Learning Outcome 1.13
Monitor and calculate income and expenditure data, determine the financial position, recommend appropriate action and present the analysis in tabular and graphic formats.
Links to LO’s 1.2, 1.5, 1.12 and 2.12
In our view, the following are the key ideas and messages for this topic:
Having studied Household Budgeting (Learning Outcome 1.12) and Analysed Cash Books I deviated a little from the scheme of work outlined in the Teacher Resource Book.
I had always felt that the ‘personal financial lifecycle’ (see Time for Business Chapter 4 and LO 1.3) represented something of a capstone element for Strand 1. To me at least, it seemed more appropriate to provide students with a detailed insight into to each of the individual elements (budgeting, taxation, pensions, insurance etc.) before finally connecting all of them at the end through the creation of a realistic and comprehensive personal financial life cycle.
During most of the writing process for the textbook, this had been my intention and approach but I later decided to reorder the chapters so as to follow the Learning Outcomes’s (LO's) more sequentially. It should be pointed out that there is absolutely no requirement to follow the chapters, or indeed the LO’s, in any specific order. Having said that, there are clearly some concepts that are more fundamental than others and also some related chapters that make up distinct ‘units of learning’.
As I reviewed the material again in preparation for my class, I began to feel that my initial instincts had been valid and in some sense this LO was misplaced. It strengthened my conviction to deal with each element in turn before tying the whole lot up with the life cycle later in the year. At the same time I still wanted to reinforce the idea of making plans to suit changing personal circumstances and aspirations (see household budgeting), so I spent just one class outlining the concept of a personal financial life cycle to students.
I really just used the infographic on page 30 of TFB textbook to start a discussion on changing financial needs. I put the diagram on the whiteboard and we had a ‘chat’ about what it meant. We also looked at the case studies for Emily and Priyal on page 33 of TFB textbook. The students contributed really well to this discussion although their knowledge and understanding was superficial in some areas. Overall though they really seemed to grasp the basic premise that financial needs change over time and planning should reflect those changes. We did not however get into any detailed discussion of issues like taxation, insurance or pension planning.

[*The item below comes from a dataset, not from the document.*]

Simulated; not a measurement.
{"formula": "MnRhGa2", "space_group": "P4/mmm", "property": "relaxed structure and formation energy", "method": {"name": "r²SCAN", "program": "dft", "known_error": "On magnetic metals in our tests, it missed measured formation enthalpies by 0.08 eV per atom and volumes by 2% on average. Its competing phases and elements may have used any of our builds. Put on one zero, their energies agreed within 0.13 meV per atom in nine of ten, but about one magnetic run in fifty ended in another state."}, "notes": ["A learned potential took the relaxation's first steps, and DFT finished it. No distortion of lower symmetry was looked for, except any that an order of spins or orbitals brings, so the crystal may be unstable against one.", "The hull is built from a list of measured and predicted phases of these elements, in the same method. Most of those were relaxed by a learned potential and then loosely by DFT, which in a few left the potential's cell as it was.", "In our tests the cohesive energies of 22 transition metals missed by 0.4 eV per atom on average, and a compound carries its elements' errors in proportion.", "The states at the Fermi level are averaged over about 0.1 eV.", "The formation energy is relative to antiferromagnetic δ-Mn (lower in r²SCAN than its usual form), fcc Rh and α-Ga.", "Our list of phases has no other structure of this formula, so none was compared.", "r²SCAN can give a metal moments that are too large, or that the real one lacks, and can choose the wrong order."], "structure": {"cell": {"a": 2.893, "c": 6.579}, "sites": [["Mn", "1a", 0, 0, 0], ["Rh", "1b", 0, 0, 0.5], ["Ga", "2h", 0.5, 0.5, 0.2586]], "relaxed_in": "r²SCAN", "before_relaxation": {"source": "a calculated one from the Alexandria database", "space_group": "P4/mmm", "cell": {"a": 2.904, "c": 6.514}, "sites": [["Mn", "1a", 0, 0, 0], ["Rh", "1b", 0, 0, 0.5], ["Ga", "2h", 0.5, 0.5, 0.2506]]}}, "values": {"formation_energy_eV_per_atom": -0.428, "energy_above_hull_meV_per_atom": 66, "cohesive_energy_eV_per_atom": 4.01, "band_gap_eV": 0.0, "states_at_fermi_level_per_eV_per_atom": 0.37, "unenhanced_sommerfeld_coefficient_mJ_per_K2_per_mol_of_atoms": 0.87, "density_g_per_cm3": 8.97, "volume_Å3_per_atom": 13.77, "magnetic_order": "ferromagnetic", "kind_of_order_is_decided_in_this_method": true, "net_moment_μB_per_formula_unit": 2.79, "dimensions_of_bonding": 3, "is_polar": false, "nearest_neighbours_Å": {"Rh–Ga": 2.59, "Mn–Ga": 2.66}, "neighbours": {"Mn": "8 Ga at 2.66 Å and 4 Mn at 2.89 Å", "Rh": "8 Ga at 2.59 Å and 4 Rh at 2.89 Å", "Ga": "4 Rh at 2.59 Å, 4 Mn at 2.66 Å and 4 Ga at 2.89 Å"}, "shortest_distances_of_other_pairs_Å": {"Mn–Rh": 3.29}, "lowest_mixture_of_other_formulas": [{"formula": "MnGa", "space_group": "P4/mmm", "share_of_atoms": 0.429, "formation_energy_eV_per_atom": -0.236, "structure_is_from": "the Materials Project"}, {"formula": "Rh3Ga5", "space_group": "P-1", "share_of_atoms": 0.286, "formation_energy_eV_per_atom": -0.633, "structure_is_from": "the Materials Project"}, {"formula": "MnRh4Ga3", "space_group": "R-3m", "share_of_atoms": 0.286, "formation_energy_eV_per_atom": -0.741, "structure_is_by_analogy": true}], "energy_above_that_mixture_meV_per_atom": 66}, "run_times": {"relaxation_and_ground_state": ["The learned potential PET-OMat, first guess at the structure, which DFT may not use (4 atoms): 7 s on 4 vCPUs (Intel Xeon).", "r²SCAN single point, 9 runs (spin-polarised): from 6 s (4 atoms, 192 k-points) to 22 s (16 atoms, 144 k-points, light settings) on 4 vCPUs (AMD EPYC), summing to 1.9 min.", "r²SCAN single point, 3 runs (spin-polarised): from 8 s (16 atoms, 144 k-points, light settings) to 35 s (16 atoms, 1,024 k-points) on 16 vCPUs (AMD EPYC), summing to 60 s.", "r²SCAN relaxation (4 atoms, 648 k-points, spin-polarised, 6 steps): 17 s on 4 vCPUs (AMD EPYC).", "r²SCAN relaxation, 7 runs (spin-polarised): from 9 s (8 atoms, 400 k-points, 2 steps) to 79 s (16 atoms, 1,024 k-points, 5 steps) on 16 vCPUs (AMD EPYC), summing to 3.4 min.", "r²SCAN single point with band energies (4 atoms, 4,096 k-points, bands at 337 k-points, spin-polarised): 13 s on 16 vCPUs (AMD EPYC).", "Together these used 82 vCPU-minutes."]}}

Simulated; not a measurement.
{"formula": "Li2MnSnCl8", "space_group": "P2/m", "property": "refractive index and optical absorption", "method": {"name": "r²SCAN+U+rVV10 by independent particles, moved to HSE06's gap, without excitons, local fields, phonons or spin–orbit coupling", "program": "dft", "known_error": "We have no test on magnets, and in our tests on 54 other crystals with direct gaps over 1.2 eV, it missed the refractive index measured below the gap by 3% on average."}, "notes": ["In a magnet one shift for all transitions is crude, and those within an ion's own shell, which colour many such crystals, are missing.", "The onsets share the error of HSE06's gap. We have no test on such magnets, and in our tests on 44 magnetic insulators of 3d metals HSE06 missed the measured gap by 0.7 eV on average.", "The remaining notes are on the crystal's structure and ground state.", "In our tests on five chlorides and bromides, the gap in r²SCAN with a U was up to 1.5 eV too narrow.", "r²SCAN+U+rVV10 can choose the wrong magnetic order, or give one to a crystal that really has none."], "caution": "The crystal's structure or ground state is in some doubt; see the notes after the results.", "structure": {"cell": {"a": 5.835, "b": 7.503, "c": 6.104, "beta": 94.75}, "sites": [["Li", "2i", 0, 0.2315, 0], ["Mn", "1g", 0.5, 0, 0.5], ["Sn", "1h", 0.5, 0.5, 0.5], ["Cl", "2m", 0.228, 0, 0.1776], ["Cl", "2n", 0.2324, 0.5, 0.1711], ["Cl", "4o", 0.2758, 0.2632, 0.662]], "relaxed_in": "r²SCAN+U+rVV10 (U = 1.7 eV on Mn)", "starting_structure": "a calculated one from the Alexandria database"}, "values": {"refractive_index_at_long_wavelengths": 1.84, "electronic_permittivity": 3.37, "refractive_index_at_589_nm": 1.88, "refractive_index_at_589_nm_by_polarisation": {"at 41° from a": 1.86, "along b": 1.88, "at 45° from c": 1.9}, "birefringence_at_long_wavelengths": 0.037, "birefringence_at_589_nm": 0.04, "abbe_number": null, "onset_of_direct_absorption_at_1_per_μm_eV": 3.56, "onset_above_band_gap_eV": 0.88, "onset_of_direct_absorption_at_10_per_μm_eV": 4.08, "direct_absorption_at_589_nm_per_μm": 0, "efficiency_of_an_ideal_solar_cell_0.5_μm_thick_by_direct_absorption_percent": 1.7}, "ground_state": {"method": "r²SCAN+U+rVV10", "program": "dft", "energy_above_hull_meV_per_atom": 49, "magnetic_order": "antiferromagnetic"}, "notes_on_the_results": {"notes": ["Every transition is moved up by 0.79 eV, which makes the least direct gap 2.73 eV, as in HSE06. The band gap in HSE06 is 2.68 eV, and without phonons nothing is absorbed between the two.", "The transition across r²SCAN+U+rVV10's least direct gap is forbidden or nearly so: its Kane energy 2|p|²/m is under 0.01 eV. No transition at that point up to 3.0 eV higher has a mean Kane energy of 1 eV.", "Direct absorption that is under 1 per μm, but can still matter in a thick piece, begins at the least direct gap of 2.73 eV.", "Some polarisation reaches 1 per μm at 3.54 eV, and at 3.69 eV all of them do, a spread of 0.16 eV. The first polarisation lies along a and the last along b, 90° apart.", "Up to 10 eV, the mean ε₂, smoothed by 0.1 eV, has peaks of 0.98 at 4.2 eV, 0.92 at 5.7 eV, 3.5 at 7.8 eV and 4.8 at 9.5 eV.", "The mean index rises by 0.0355 from 656 to 486 nm, for an Abbe number of 24.8, which doesn't count, since the crystal absorbs at or near those wavelengths.", "Sunlight (AM1.5G) offers 4.2 mA/cm² above the band gap of 2.68 eV, of which a film 500 nm thick on a mirror, with no reflection at its front, absorbs 0.8 by direct transitions. With only the radiative loss of a perfect absorber with that gap, a film's efficiency would be 1.7%.", "The remaining notes are on the crystal's structure and ground state.", "The crystal's strongest bonds, judged by their lengths, formed layers before its relaxation, and now form a three-dimensional network."]}, "run_times": {"this_property": ["HSE06 single point with band energies (24 atoms, 16 k-points, bands at 4 k-points, spin-polarised): 1.9 min on 32 vCPUs (Intel Xeon).", "r²SCAN+U+rVV10 single point with independent-particle optics (24 atoms, 80 k-points, 20-point k-mesh for the optics, 201 bands, k·p interpolation between the k-points, spin-polarised): 1.9 min on 16 vCPUs (Intel Xeon).", "r²SCAN+U+rVV10 single point with independent-particle optics (24 atoms, 80 k-points, 1 k-point for the optics, 50 empty bands, spin-polarised): 75 s on 16 vCPUs (Intel Xeon).", "Together these used 1.8 vCPU-hours."]}}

If the intention of the new specification is to “meet the students where they are”, it was clear to me that some of them at least were not quite at a stage where pension planning or taxation was on their radar. I only spent a single 40 minute class on this topic. I will return to it at a later date, having completed the chapters on household finance, insurance and taxation. I feel students will have a better understanding of the issues at that point and should be in a better position to prepare a realistic personal financial life cycle.
Immediately after the section on household budgeting we tackled Chapter 6 which deals with recording income and expenditure in the analysed cash book. The most relevant Learning Outcome here is 1.13: Monitor and calculate income and expenditure data, determine the financial position, recommend appropriate action and present the analysis in tabular and graphic formats.
Once again this is a topic which is very familiar to teachers of the ‘previous’ Junior Cert curriculum and I didn’t approach or teach it any differently than I had done in the past. I emphasised the difference between the PLAN of what was expected to happen (household budget) and the RECORD of what actually occurred (Analysed Cash Book).
At the outset at least this is very much a ‘teacher led’ topic as students need to be made aware of the basic rules, layout and procedures involved in recording financial information. Once they had a good grasp of these issues I spent a lot of time checking student work. At this stage the emphasis changes to a ‘learning by doing’ approach and the students had a lot of opportunities to practise their technique. As I observed student work I was focusing on their ability to correctly apply the book keeping rules as well as emphasising the need for neat and presentable work.
Inevitably the ‘balancing’ and ‘totalling’ tasks proved to be the most problematic for students. We worked through all of the questions in the Student Activity Book and I got students to complete many of them in Record Book 1. While I am aware that some other textbooks don’t seem to be promoting the use of Record Books for book keeping, when writing 'Time for Business' we have taken the view that this is a useful ability for students to acquire, especially if they are likely to keep personal financial records or go on to study accounting.
We completed this unit of learning by combining the material in chapters 5 and 6 and looked at budget comparison statements (chapter 7). The focus here was on analysing outcomes, identifying deviations from the plan and using the analysis to inform future planning.
It remains to be seen whether this is a specific requirement for the new JC specification but we felt that this approach helped students to appreciate the difference between financial planning and record keeping. Perhaps more importantly it enabled them to see planning as one step in a process (see financial control cycle diagram on p59 of TFB textbook) and understand that just making budgets is not enough. Plans need to be checked and evaluated against expectations and actual outcomes. The idea is to get students to reflect on the differences; figure out why they happened and how they can be avoided in the future. All in all this is the essence of effective financial planning, and to my mind, goes to the very heart of LO’s 1.12 and 1.13.